Yet in the case of the Abrams tank, there’s a bipartisan push to spend an extra $436 million on a weapon the experts explicitly say is not needed.
“If we had our choice, we would use that money in a different way,” Gen. Ray Odierno, the Army’s chief of staff, said this past week.
Why are the tank dollars still flowing? Politics.
Keeping the Abrams production line rolling protects businesses and good paying jobs in congressional districts where the tank’s many suppliers are located.
If there’s a home of the Abrams, it’s politically important Ohio. The nation’s only tank plant is in Lima. So it’s no coincidence that the champions for more tanks are Rep. Jim Jordan and Sen. Rob Portman, two of Capitol’s Hill most prominent deficit hawks, as well as Democratic Sen. Sherrod Brown. They said their support is rooted in protecting national security, not in pork-barrel politics.
“The one area where we are supposed to spend taxpayer money is in defense of the country,” said Jordan, whose district in the northwest part of the state includes the tank plant.
The Abrams dilemma underscores the challenge that Defense Secretary Chuck Hagel faces as he seeks to purge programs that the military considers unnecessary or too expensive in order to ensure there’s enough money for essential operations, training and equipment.
Hagel, a former repugican senator from Nebraska, faces a daunting task in persuading members of Congress to eliminate or scale back projects favored by constituents.
Federal budgets are always peppered with money for pet projects. What sets the Abrams example apart is the certainty of the Army’s position.
Sean Kennedy, director of research for the nonpartisan Citizens Against Government Waste, said Congress should listen when one of the military services says no to more equipment.
“When an institution as risk averse as the Defense Department says they have enough tanks, we can probably believe them,” Kennedy said.
Congressional backers of the Abrams upgrades view the vast network of companies, many of them small businesses, that manufacture the tanks’ materials and parts as a critical asset that has to be preserved. The money, they say, is a modest investment that will keep important tooling and manufacturing skills from being lost if the Abrams line were to be shut down.
The Lima plant is a study in how federal dollars affect local communities, which in turn hold tight to the federal dollars. The facility is owned by the federal government but operated by the land systems division of General Dynamics, a major defense contractor that spent close to $11 million last year on lobbying, according to the nonpartisan Center for Responsive Politics.

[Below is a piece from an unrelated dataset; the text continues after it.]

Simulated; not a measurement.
{"formula": "ScRu2Sn", "space_group": "P4/mmm", "property": "orbital make-up of the electronic states", "method": {"name": "r²SCAN, with Löwdin's projections of the states", "program": "our DFT code", "known_error": "In our tests on 61 crystals, our DFT code and VASP agreed within 0.05 eV on a centre and 1 point on a share nine times in ten, but another choice of orbitals often changes a share by 10 to 60% of itself, and typically moves a centre by 0.1 eV, or by 0.3 for an early metal's d and 0.7 for a metal's p."}, "notes": ["Our DFT code projects the states on free atoms' orbitals, made orthogonal by Löwdin's method, and our own script averages over energy, so counts and shares are approximate.", "A shell's centre is the mean energy of the middle 80% of its filled states, over all its element's atoms, and its marks are the means around their 10% and 90% points. Its count includes its share of the bonds, so a formally empty shell has one too.", "Energies are from the Fermi level, and states are counted down to −12 eV, or −17 for Sc 3d, Sn 5s and Sn 5p. A shell may have gaps between its marks, so its centre is a mean and needn't be a level. Weight in a distant band can pull a mark far out, and the centre too.", "Densities of states are of both spins, and are converged to about 5%, except beside narrow peaks and in dips. Those at the Fermi level are averaged over about 0.1 eV, so beside a steep edge they take in its tail.", "The rest of the states lies in shells that aren't named, such as most elements' outer s, or in no orbital, as between the atoms. Most metals' empty p shells aren't projected on, so their neighbours' counts and shares take in part of that weight.", "The d shell of Sc is wide enough to take in part of the neighbours' states, so its weight in the filled states and at the Fermi level can be too high.", "These states are calculated without spin–orbit coupling, which would split Sn 5p."], "values": {"filled_shells": {"Sc 3d": {"electrons_per_atom": 1.8, "centre_eV": -2.2, "lower_mark_eV": -4.6, "upper_mark_eV": -0.7}, "Ru 4d": {"electrons_per_atom": 7.6, "centre_eV": -1.88, "lower_mark_eV": -3.8, "upper_mark_eV": -0.5}, "Sn 5s": {"electrons_per_atom": 1.2, "centre_eV": -8.38, "lower_mark_eV": -9.6, "upper_mark_eV": -5.4}, "Sn 5p": {"electrons_per_atom": 2.7, "centre_eV": -3.63, "lower_mark_eV": -5.7, "upper_mark_eV": -1.3}}, "states_at_the_fermi_level_per_eV_per_atom": 0.43, "mean_states_per_eV_per_atom_in_ranges_from_the_fermi_level": {"−1.5 to 0 eV": 1.3, "−0.3 to 0 eV": 0.66, "0 to 0.3 eV": 0.37, "0 to 1.5 eV": 0.25}, "shares_at_the_fermi_level_percent": {"Ru 4d": 64, "Sc 3d": 13, "Sn 5p": 9, "Sn 5s": 1, "the rest": 13}, "states_at_the_fermi_level_per_eV_per_atom_of_its_element": {"Sc 3d": 0.23, "Ru 4d": 0.55, "Sn 5s": 0.017, "Sn 5p": 0.16}}, "structure": {"cell": {"a": 4.465, "c": 3.245}, "sites": [["Sc", "1a", 0, 0, 0], ["Ru", "2e", 0, 0.5, 0.5], ["Sn", "1c", 0.5, 0.5, 0]], "relaxed_in": "r²SCAN", "starting_structure": "a calculated one from the Open Quantum Materials Database"}, "ground_state": {"method": "r²SCAN", "program": "our DFT code", "energy_above_hull_meV_per_atom": 0, "magnetic_order": "none"}, "notes_on_the_results": {"notes": ["Within 1.5 eV of the Fermi level the density of states, per eV and atom and averaged over about 0.1 eV, is highest (2.08) at −1.40 eV. It stays above half of that from −2.38 to −0.33 eV, which reaches beyond those 1.5 eV. Within 1.5 eV of the Fermi level it is lowest (0.066) at +0.95 eV."]}, "run_times": {"this_property": ["Our DFT code, r²SCAN single point with density of states (4 atoms, 704 k-points, 4,500-point k-mesh for the density of states): 20 s on 4 vCPUs (AMD EPYC)."]}}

The plant is Lima’s fifth-largest employer with close to 700 employees, down from about 1,100 just a few years ago, according to Mayor David Berger. But the facility is still crucial to the local economy. “All of those jobs and their spending activity in the community and the company’s spending probably have about a $100 million impact annually,” Berger said.

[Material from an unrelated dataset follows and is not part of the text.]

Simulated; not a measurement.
{"formula": "ScNb2C2", "space_group": "C2/c", "property": "Bader charges", "method": {"name": "r²SCAN, with Bader's analysis of the density", "program": "our DFT code", "known_error": "In our tests on over 100 crystals, our DFT code's and VASP's mean charges of an element differed by 0.01 e in the median, and by about 0.3 e at most, in perchlorates, where our DFT code's match a calculation with all the electrons."}, "notes": ["Sites are numbered by element in the order of the structure's list, and are given only where an element's atoms differ by 0.05 e or more.", "A Bader charge is not an oxidation state: in a salt it's usually smaller, and in an alloy it also counts how the atoms share the space.", "Our own script averages the atoms' charges, and gives any maximum of the density on a bond between two like atoms of a non-metal or metalloid to those atoms.", "Electrons between the atoms, as in an electride, count as an atom's unless the density has a maximum there."], "values": {"mean_charges_e": {"Sc": 1.6, "Nb": 1.18, "C": -1.98}, "charges_of_unlike_sites_e": {"Nb1": 1.29, "Nb2": 1.07}, "mean_basin_volumes_Å3": {"Sc": 10.3, "Nb": 16.1, "C": 13.2}}, "structure": {"cell": {"a": 5.553, "b": 9.539, "c": 5.561, "beta": 110.42}, "sites": [["Sc", "4e", 0, 0.0814, 0.25], ["Nb", "4e", 0, 0.4401, 0.25], ["Nb", "4e", 0, 0.7559, 0.25], ["C", "8f", 0.2396, 0.4132, 0.002]], "relaxed_in": "r²SCAN", "starting_structure": "a calculated one from the Alexandria database"}, "ground_state": {"method": "r²SCAN", "program": "our DFT code", "energy_above_hull_meV_per_atom": 57, "magnetic_order": "none"}, "run_times": {"this_property": ["Our DFT code, r²SCAN single point with Bader charges (10 atoms, 9×9×9 k-mesh): 12 s on 16 vCPUs (AMD EPYC)."]}}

Jordan, a House conservative leader who has pushed for deep reductions in federal spending, supported the automatic cuts known as the sequester that require $42 billion to be shaved from the Pentagon’s budget by the end of September. The military also has to absorb a $487 billion reduction in defense spending over the next 10 years, as required by the Budget Control Act passed in 2011.

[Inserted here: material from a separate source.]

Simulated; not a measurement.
{"formula": "Cr2MnAl", "space_group": "Immm", "property": "electric field gradients and quadrupole couplings", "method": {"name": "r²SCAN", "program": "dft", "known_error": "In our tests on 74 crystals, none a known magnet or with a U, 83 quadrupole couplings lay typically 10% from the measured ones, but small ones can be far off, and in four salts with nearly degenerate d orbitals Fe's Mössbauer splittings were mostly 1.6 to 3 times too large."}, "notes": ["The gradients are for atoms at rest. Vzz is the tensor's principal value of largest size. A coupling is the size of eQVzz/h, for the isotope's tabulated quadrupole moment Q (Stone, IAEA, INDC(NDS)-0833, 2021).", "The gradients are those of the magnetic state, whose order, uneven filling of the orbitals or slight distortion can give a site a gradient or an asymmetry that the structure's symmetry forbids. Where it makes a site's atoms differ, the largest is given. An NQR line leaves out the hyperfine field of that order, which would split it.", "The remaining notes are on the crystal's structure and ground state.", "r²SCAN puts the magnetic metals Cr, Fe and Co too low in energy beside many of their compounds, so one that has been made can seem unstable, most of all where that element is among its competing phases.", "r²SCAN can give a metal moments that are too large, or that the real one lacks, and can choose the wrong order.", "r²SCAN's large moments on Cr made several metals' volumes over 5% too large in our tests."], "caution": "Some of these results are doubtful; see the notes after them.", "values": {"sites": {"Cr": {"Vzz_1e21_V_per_m2": -0.91, "asymmetry": 0.33, "isotope": "53Cr", "quadrupole_coupling_size_MHz": 3.29, "highest_NQR_line_MHz": 1.67}, "Mn": {"Vzz_1e21_V_per_m2": -2.15, "asymmetry": 0.5, "isotope": "55Mn", "quadrupole_coupling_size_MHz": 17.1, "highest_NQR_line_MHz": 4.91}, "Al": {"Vzz_1e21_V_per_m2": 0.82, "asymmetry": 0.4, "Vzz_axis": "along a", "isotope": "27Al", "quadrupole_coupling_size_MHz": 2.92, "highest_NQR_line_MHz": 0.851}}}, "structure": {"cell": {"a": 3.041, "b": 4.25, "c": 8.615}, "sites": [["Cr", "4i", 0, 0, 0.2419], ["Mn", "2b", 0, 0.5, 0.5], ["Al", "2d", 0.5, 0, 0.5]], "relaxed_in": "r²SCAN", "starting_structure": "a calculated one from the Alexandria database"}, "ground_state": {"method": "r²SCAN", "program": "dft", "energy_above_hull_meV_per_atom": 45, "magnetic_order": "antiferromagnetic"}, "notes_on_the_results": {"notes": ["By Löwdin's projections, Al's p orbital along the axis of Vzz holds 0.81 electrons, and the two across it 0.99 each on average. These counts move charge from anions to cations, so they compare only between sites with like neighbours, and to about 0.03 electron. In our tests an imbalance of under 0.2 electron followed the gradient poorly.", "At Cr and Mn, a coarser mesh of k-points may change the gradient by up to a quarter, or by 0.04 × 10²¹ V/m² where it is small."]}, "run_times": {"this_property": ["r²SCAN single point with electric field gradients, 2 runs (8 atoms, spin-polarised): 28 s (1,650 k-points) and 62 s (3,528 k-points) on 16 vCPUs (AMD EPYC).", "r²SCAN single point (8 atoms, 792 k-points, spin-polarised): 20 s on 16 vCPUs (AMD EPYC).", "Together these used 29 vCPU-minutes."]}}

Still, said Jordan, it would be a big mistake to stop producing tanks.
“Look, (the plant) is in the 4th Congressional District and my job is to represent the 4th Congressional District, so I understand that,” he said. “But the fact remains, if it was not in the best interests of the national defense for the United States of America, then you would not see me supporting it like we do.”
The tanks that Congress is requiring the Army to buy aren’t brand new. Earlier models are being outfitted with a sophisticated suite of electronics that gives the vehicles better microprocessors, color flat panel displays, a more capable communications system, and other improvements. The upgraded tanks cost about $7.5 million each, according to the Army.
Out of a fleet of nearly 2,400 tanks, roughly two-thirds are the improved versions, which the Army refers to with a moniker that befits their heft: the M1A2SEPv2, and service officials said they have plenty of them. “The Army is on record saying we do not require any additional M1A2s,” Davis Welch, deputy director of the Army budget office, said this month.
The tank fleet, on average, is less than 3 years old. The Abrams is named after Gen. Creighton Abrams, one of the top tank commanders during World War II and a former Army chief of staff.
The Army’s plan was to stop buying tanks until 2017, when production of a newly designed Abrams would begin. Orders for Abrams tanks from U.S. allies help fill the gap created by the loss of tanks for the Army, according to service officials, but congressional proponents of the program feared there would not be enough international business to keep the Abrams line going.
This pause in tank production for the U.S. would allow the Army to spend its money on research and development work for the new and improved model, said Ashley Givens, a spokeswoman for the Army’s Ground Combat Systems office.
The first editions of the Abrams tank were fielded in the early 1980s. Over the decades, the Abrams supply chain has become embedded in communities across the country.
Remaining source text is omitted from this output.